> What the task requires: What lines below contain the word "over"? Please pull each one out.

Segment Open

1. ordered In0.5Ga0.5S in No. 187: GW (G0W0@PBE) calculated E_g^dir 1.933 eV
2. AlZr3 in No. 223, on the lattice of Nb3Al: r2SCAN speed of sound (longitudinal, polycrystalline) 6.426 km s⁻¹, aggregate shear-wave velocity V_S 3.226 km s⁻¹, Debye temperature derived from elastic moduli 415.5 K
3. ordered InSe0.5S0.5 in No. 160, -0.75% uniaxial strain along [0001]: LDA energy difference ΔE with respect to the unstrained lattice 0.292 meV atom⁻¹, uniaxial tensile stress (negative in compression) -0.263 GPa
4. ordered W0.5Mo0.5O3 in No. 4, -2.25% uniaxial strain along [010], other dimensions held: PBEsol average nearest-neighbor distance ⟨d_NN⟩ 1.770 Å, smallest first-neighbour distance of tungsten 1.763 Å, longest W bond length in the first coordination shell 2.145 Å
5. Al2AsInP4 in No. 156: r2SCAN+D3(BJ) (remark: doubtful) density of states within about 0.2 eV of the Fermi energy 0.160 states/eV per atom
6. ordered ZnSn0.5Si0.25Ge0.25N2 in No. 1, -2% biaxial strain in the (001) plane: r2SCAN calculated band-gap energy 1.64 eV
7. high quartz (O2Si), +1% uniaxial strain along [1-100]: MACE-MPA-0 (machine-learned potential) volume per atom 14.0 Å3/atom; vs experiment: unstrained O2Si (P6222): volume = 13.23 Å³/atom (diffraction)
8. PdSi4Ti2Zr in No. 47: LDA volume per atom 14.6 Å3/atom
9. BiP6 in No. 12, +1% uniaxial strain along [001]: LDA density of states within about 0.2 eV of the Fermi energy 0.406 states/eV per atom
10. Mg2SSe2Zn in No. 119: PBEsol0 calculated band-gap energy 3.61 eV
11. RuTa2W in No. 123, -1.5% uniaxial strain along [110]: PBEsol lowest optical phonon frequency at Γ (imaginary shown as negative) 95.40 cm^-1
12. ordered BaHf0.75Zr0.25S3 in No. 2, -3% uniaxial strain along [001], other dimensions held: WC calculated band-gap energy 1.04 eV
13. Cr2SnV in No. 225: SevenNet-0 (machine-learned potential) speed of sound (longitudinal, polycrystalline) 4.890 km s⁻¹, aggregate shear-wave velocity V_S 0.953 km s⁻¹, Debye temperature derived from elastic moduli 134.2 K
14. ordered Zr0.5Ti0.5Se2 in No. 65: RPBE (remark: doubtful) density of states within about 0.2 eV of the Fermi energy 0.141 states/eV per atom
15. Lu in Fm-3m: revTPSS density of states within about 0.2 eV of the Fermi energy 1.450 states/eV per atom, mean Fermi speed 3.571 10⁵ m/s
16. ordered Ge0.875Sn0.125 in No. 8: PBEsol enthalpy of formation 0.05 eV atom⁻¹
17. ordered PbZr0.5Ti0.5O3 in No. 107: PBEsol calculated band-gap energy 2.19 eV
18. MgO, +2% biaxial strain in the (001) plane: GW (G0W0@PBE) calculated band-gap energy 6.84 eV; vs experiment: unstrained MgO (Fm-3m): band gap = 7.6 eV
19. chalcopyrite As2CdSi, +4.5% biaxial strain in the (001) plane, other dimensions held: PBE lowest optical phonon frequency at Γ (imaginary shown as negative) 48.97 cm^-1
20. Al2CuIr in No. 123: LDA enthalpy of formation -0.56 eV atom⁻¹
21. HfZrAs2P2 in Pm: PBEsol (remark: doubtful: it includes the strain energy of another functional's geometry) enthalpy of formation -0.95 eV atom⁻¹
22. BiGaIn2O6 in No. 146: PBE bulk modulus B_0 131 GPa
23. ordered InP0.5As0.5 in No. 115, +2.25% biaxial strain in the (001) plane: r2SCAN energy difference ΔE with respect to the unstrained lattice 6.858 meV atom⁻¹, direction-averaged in-plane stress σ_ip (positive for tension) 1.818 GPa
24. BaPbHf2O6 in P4/mmm: MS2 (remark: doubtful: it includes the strain energy of another functional's geometry) enthalpy of formation -3.09 eV atom⁻¹
25. Mg4SeTe3 in P3m1, +1.5% biaxial strain in the (0001) plane: LDA relative permittivity ε_r (electronic contribution, averaged over directions) 5.484
26. Pb4SSe2Te in Pmmm: PET-OMat-S (machine-learned potential) lowest optical phonon frequency at Γ (imaginary shown as negative) -59.36 cm^-1
27. PtS in P42/mmc: r2SCAN volume per atom 18.7 Å3/atom; vs experiment: volume = 18.36 Å³/atom (diffraction)
28. BrGa2P in No. 160, on the lattice of Ga2PCl: PBE0@PBE calculated E_g^dir 2.410 eV
29. CoFeNiPt in No. 47, +2.4% biaxial strain in the (010) plane, other dimensions held: PBEsol average nearest-neighbor distance ⟨d_NN⟩ 2.573 Å, smallest first-neighbour distance of cobalt 2.573 Å, longest Co bond length in the first coordination shell 2.632 Å
30. ordered Hg0.5Zn0.5Cl2, atomically thin sheet, +1.5% uniaxial strain in its plane, at right angles to a shortest lattice vector: MACE-MPA-0+D3(BJ) (machine-learned potential) energy difference ΔE with respect to the unstrained lattice 0.461 meV atom⁻¹, uniaxial stress (tension positive) 0.235 N/m
31. AlBN2 in P3m1, -1.5% biaxial strain in the (0001) plane: PBEsol lowest optical phonon frequency at Γ (imaginary shown as negative) 299.9 cm^-1, relative permittivity ε_r (electronic contribution, averaged over directions) 4.949
32. CN4Nb4Ta in No. 156: PW91 density of states within about 0.2 eV of the Fermi energy 0.301 states/eV per atom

Segment Closed

> Reply to the task:
25. Mg4SeTe3 in P3m1, +1.5% biaxial strain in the (0001) plane: LDA relative permittivity ε_r (electronic contribution, averaged over directions) 5.484
31. AlBN2 in P3m1, -1.5% biaxial strain in the (0001) plane: PBEsol lowest optical phonon frequency at Γ (imaginary shown as negative) 299.9 cm^-1, relative permittivity ε_r (electronic contribution, averaged over directions) 4.949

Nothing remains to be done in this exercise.